The National Weather Service in Jacksonville is cautioning of “dangerous beach conditions” into the weekend, with a high risk of rip currents and high surf, especially today and Saturday. Those are the local remnants of Hurricane Fiona. Elevated high tides will continue within the St. Johns River Basin, with minor tidal flooding possible along the coast over the weekend. That’s not encouraging news for Flagler Beach, where unusually high tides in late summer sheared off colossal portions of the sand dunes just north of the pier. Some of the sand has since returned, especially under the pier, but not as much elsewhere.
“With these higher tides and waves, the odds of the dune system having a rough week to say the least is very very high, starting as early as this weekend because of Hurricane Fiona,” Lord said. “But the dunes are there for a purpose, they’re there to protect the property and the people behind them.” They’re also there to be sacrificed to that end. The problem is that in some places along Flagler’s 18-mile coast, the dunes have already been eroded to alarmingly low levels.

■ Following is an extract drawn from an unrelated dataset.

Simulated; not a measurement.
{"formula": "CrNbS4", "space_group": "P2/m", "property": "plasma frequency and Fermi velocity", "method": {"name": "r²SCAN+rVV10", "program": "The DFT code and BoltzTraP2 26.3.1", "known_error": "In our tests on 28 metals, its plasma frequencies missed the measured ones by 13% in the median and were mostly too high, most of all in the magnets Fe and FeSn, at 1.7 and 2.6 times the measured."}, "notes": ["BoltzTraP2 interpolated the bands from 1769 irreducible k-points. The sums over the Fermi surface are at 300 K, without spin–orbit coupling. The plasma frequency is Drude's, unscreened. All electrons are taken to have one mean free path λ, which isn't calculated. Correlations that make electrons heavier are left out.", "These are the figures of the magnetic order that is given, and can change much with that order.", "The remaining notes are on the crystal's structure and ground state.", "r²SCAN+rVV10 can give a metal moments that are too large, or that the real one lacks, and can choose the wrong order."], "caution": "Some of these results are doubtful; see the notes after them.", "structure": {"cell": {"a": 5.793, "b": 3.43, "c": 6.242, "beta": 107.99}, "sites": [["Cr", "1a", 0, 0, 0], ["Nb", "1e", 0.5, 0.5, 0], ["S", "2m", 0.2465, 0, 0.7543], ["S", "2n", 0.2368, 0.5, 0.2369]], "relaxed_in": "r²SCAN+rVV10", "starting_structure": "a calculated one from the Alexandria database"}, "values": {"plasma_frequency_eV": 0.98, "rms_fermi_velocity_1e5_m_per_s": 2.56, "resistivity_times_mean_free_path_1e-16_ohm_m2": 142, "lowest_plasma_frequency_eV": 0.44, "highest_plasma_frequency_eV": 1.46, "resistivity_times_mean_free_path_along_best_axis_1e-16_ohm_m2": 72.9, "resistivity_times_mean_free_path_along_worst_axis_1e-16_ohm_m2": 568}, "ground_state": {"method": "r²SCAN+rVV10", "program": "dft", "energy_above_hull_meV_per_atom": 53, "magnetic_order": "antiferromagnetic"}, "notes_on_the_results": {"notes": ["The plasma frequency is 1.46 eV along b, 0.76 at 5° from the normal to the bc plane and 0.44 at 5° from c, with a root mean square of 0.98. On their own k-mesh, these sums have 0.11 states per eV and atom at the Fermi level.", "The resistivity times λ is 72.9 × 10⁻¹⁶ Ω m² along b, 180 at 2° from the normal to the bc plane and 568 at 2° from c, with a harmonic mean of 142.", "In this method it has few carriers, whose number rests on a slight overlap of the bands, so these figures are only rough.", "The remaining notes are on the crystal's structure and ground state.", "The ground state's bands, in r²SCAN+rVV10, touch or overlap only slightly, and that functional can close a real gap."]}, "run_times": {"this_property": ["r²SCAN+rVV10 single point with band energies, 9 runs (12 atoms, 384 k-points, spin-polarised): from 18 s (bands at 252 k-points) to 68 s (bands at 320 k-points) on 16 vCPUs, summing to 5.4 min.", "BoltzTraP2, band interpolation and Boltzmann transport, 4 runs (12 atoms, 10 bands): from 3 s (95 irreducible k-points) to 14 s (1,769 irreducible k-points) on 4 vCPUs (Intel Xeon), summing to 24 s.", "Together these used 88 vCPU-minutes."]}}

As for what is referred to as Tropical Depression 9 for now (the gestating Hurricane Hermine), it is likely within the next 24 hours to become a named tropical storm, Lord said, head towards Jamaica, swing north and head for the Florida Peninsula. Lord said it could go either way: up against the west coast or the east coast, and could also potentially head further west into the Gulf, as some models have it doing. The European forecast model, which has often been the most accurate, has it heading into Florida from the west. The American model has it going further into the Gulf. The National Hurricane Center this morning opted to split the difference, which still has the hurricane striking Florida by mid-week.
“It definitely means Flagler County is at risk of seeing tropical storm impacts or potentially even hurricane storm impacts in the middle of next week. This is a very early educated guess on my behalf because we are still more than five days out,” Lord said.
The forecast for this weekend is for pleasant weather. That’s ideal, Lord said, for residents to prepare–update their disaster kits, stock up on supplies while the stores are not overrun, accumulate enough supplies and food to “live off the grid for seven days,” Lord said, if necessary. Residents can also practice putting up their storm protective covers on windows and panes.
In 2016, another hurricane named Hermine struck Florida, and was the first hurricane to do so in 11 years. The last hurricane to make landfall
It is the most active part of the 2022 hurricane season to date, with two hurricanes–Fiona and Gaston–continuing their swerves north and east in the Atlantic, far from the American mainland, and three weather systems drawing the attention of forecasters.
Fiona in the Atlantic was no threat really, but this one seems to be sneaking under Cuba. Probably is the annual October Gulf of Mexico storm. Could be as bad as a breezy => Tropical storm day as it cuts across FL to as bad as Hurricane weather as it makes landfall on the Gulf Coast cuts across from the West coast to the East coast & back out into the Atlantic. Oh well, not going to obsess of a fear monger, just a watch & see whether it really impacts us.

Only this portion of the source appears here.